[Instructions for the task] Copy out the lines of the records below, and only those lines, from the one with "According to HSE06, the" through the one with "At the PBEsol level, a", exactly as they appear.

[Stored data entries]
DFT results

At the r²SCAN level, a (110) slab of strontium platinum germanide Sr3Pt4Ge2 (space group C2/m) (7.9 Å thick film) shows a work function of 3.2 eV.
According to r²SCAN+D3(BJ), a freestanding sheet of copper aluminum telluride (space group Pm) (2L) has a cleavage energy Ecl of 0.3 J/m².
According to PBEsol, PtAuGa2 intermetallic (space group Pmc21) has a Debye temperature derived from elastic moduli of 230.7 K.
According to r²SCAN, the sodium lithium zirconium oxide Na2Li2ZrO4 (space group C2/m) has an effective mass of electrons of 0.66 m₀.
At the PET-OMat-S (machine-learned potential) level, V_Pd^{0} (site 1 of 4) in Pd9Al2Bi intermetallic (space group P4/mmm) (relative to the pure elements, supercell of 48 atoms) shows an E_f of 0.7 eV.
At the LDA level, V_S^{0} (site 3 of 5) in Cd6HgS5Se2 (space group R3m) (42 atoms/cell) shows a calculated highest occupied to lowest unoccupied eigenvalue gap of 0.130 eV.
At the HSE06 level, Zn_Al (site 1 of 5) in In2Al5As6Sb (space group Cm) (1/10 substitution) shows a ΔE_sub of 1.4 eV.
At the PBEsol level, Cd_i^{0} in ordered Mg0.25Cd0.5Zn0.25Se (space group P-42m) (relative to the pure elements, supercell of 32 atoms) shows an E_f of 2.2 eV.
At the r²SCAN level, Hf3C2Si (space group P63/mmc) shows a cell parameter a of 3.293 Å and a c of 18.54 Å.
According to r²SCAN, V_Rh^{0} in RhAuCu4 intermetallic (space group F-43m) (24 atoms/cell) has a mean outward NN displacement Δr around the defect of -0.008 Å and a maximum host-atom displacement of 0.105 Å.
According to SevenNet-l3i5 (machine-learned potential), the yttrium indium iridium oxide YInIr2O7 (space group Imma) has an atomic volume of 12 Å³/atom.
According to r²SCAN, SrAu2AgAl2 intermetallic (space group P-3m1) has a cell parameter a of 4.417 Å, a c of 7.525 Å, a calculated density of 8.403 g cm⁻³, a mean nearest-neighbour distance of 2.748 Å and a shortest interatomic distance of 2.570 Å.
According to r²SCAN, a (100) slab of francium lithium magnesium telluride FrLiMgTe2 (space group I-4m2) (13.9 Å thick film) has an electron affinity χ of 2.5 eV.
According to LDA, a (100) slab of calcium rhodium germanide CaRh2Ge2 (space group I4/mmm) (6.2 Å thick film) has a density of states N(E) averaged over approximately EF ± 0.2 eV of 0.613 states/eV per atom.
At the HSE12s level, the VGe2O6(001) surface (space group C2/c) (5.2 Å thick film) (remark: doubtful: this k-mesh is coarse for a metal) shows an ionization potential of 6.2 eV.
According to HSE06, the titanium tantalum aluminum carbide TiTa5Al2C4 (space group P3m1) has a density of states N(E) averaged over approximately EF ± 0.4 eV of 0.213 states/eV per atom.
According to PET-OMat-S (machine-learned potential), CaZnSn intermetallic (space group Cmcm) has an atomic volume of 25 Å³/atom. Experiment gives CaZnSn (P63mc) a volume of 23.86 Å³/atom (diffraction).
At the PET-OMat-S (machine-learned potential) level, Sr3Au2Al7 intermetallic (space group R-3m) (remark: without LO-TO splitting) shows a highest Γ-point phonon frequency of 291 cm^-1.
At the PBEsol level, V_C^{0} in hafnium zirconium carbide HfZr4C4 (space group I4/m) (relative to the pure elements, supercell of 36 atoms) shows an E_f of 1.9 eV.
At the HSE06 level, a (110) slab of TiAu2Al intermetallic (space group Fm-3m) (4.5 Å thick film) (remark: doubtful: it includes the strain energy of another functional's geometry) shows a γ_surf of 1.3 J/m².
At the PBEsol level, a (100) slab of MgPdAu6 intermetallic (space group I4/mmm) (8.0 Å thick film) shows a density of states N(E) averaged over approximately EF ± 0.2 eV of 0.325 states/eV per atom.
According to WC, Se_Ge^{0} in Cs2GeSe4 (space group P-1) (relative to the pure elements, supercell of 28 atoms) (remark: doubtful: it includes the strain energy of another functional's geometry) has an E_f of 1.9 eV.
At the PBEsol level, the (110) surface of Cs5AuBr4 (space group I4/mmm) (14.4 Å film) shows a calculated VBM–CBM gap of 3.0 eV.
At the r²SCAN level, the (001) surface of EuMoO4 (space group I41/a) (11.5 Å film) shows a net magnetization of 1.2 μB per atom.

[Exercise output]
According to HSE06, the titanium tantalum aluminum carbide TiTa5Al2C4 (space group P3m1) has a density of states N(E) averaged over approximately EF ± 0.4 eV of 0.213 states/eV per atom.
According to PET-OMat-S (machine-learned potential), CaZnSn intermetallic (space group Cmcm) has an atomic volume of 25 Å³/atom. Experiment gives CaZnSn (P63mc) a volume of 23.86 Å³/atom (diffraction).
At the PET-OMat-S (machine-learned potential) level, Sr3Au2Al7 intermetallic (space group R-3m) (remark: without LO-TO splitting) shows a highest Γ-point phonon frequency of 291 cm^-1.
At the PBEsol level, V_C^{0} in hafnium zirconium carbide HfZr4C4 (space group I4/m) (relative to the pure elements, supercell of 36 atoms) shows an E_f of 1.9 eV.
At the HSE06 level, a (110) slab of TiAu2Al intermetallic (space group Fm-3m) (4.5 Å thick film) (remark: doubtful: it includes the strain energy of another functional's geometry) shows a γ_surf of 1.3 J/m².
At the PBEsol level, a (100) slab of MgPdAu6 intermetallic (space group I4/mmm) (8.0 Å thick film) shows a density of states N(E) averaged over approximately EF ± 0.2 eV of 0.325 states/eV per atom.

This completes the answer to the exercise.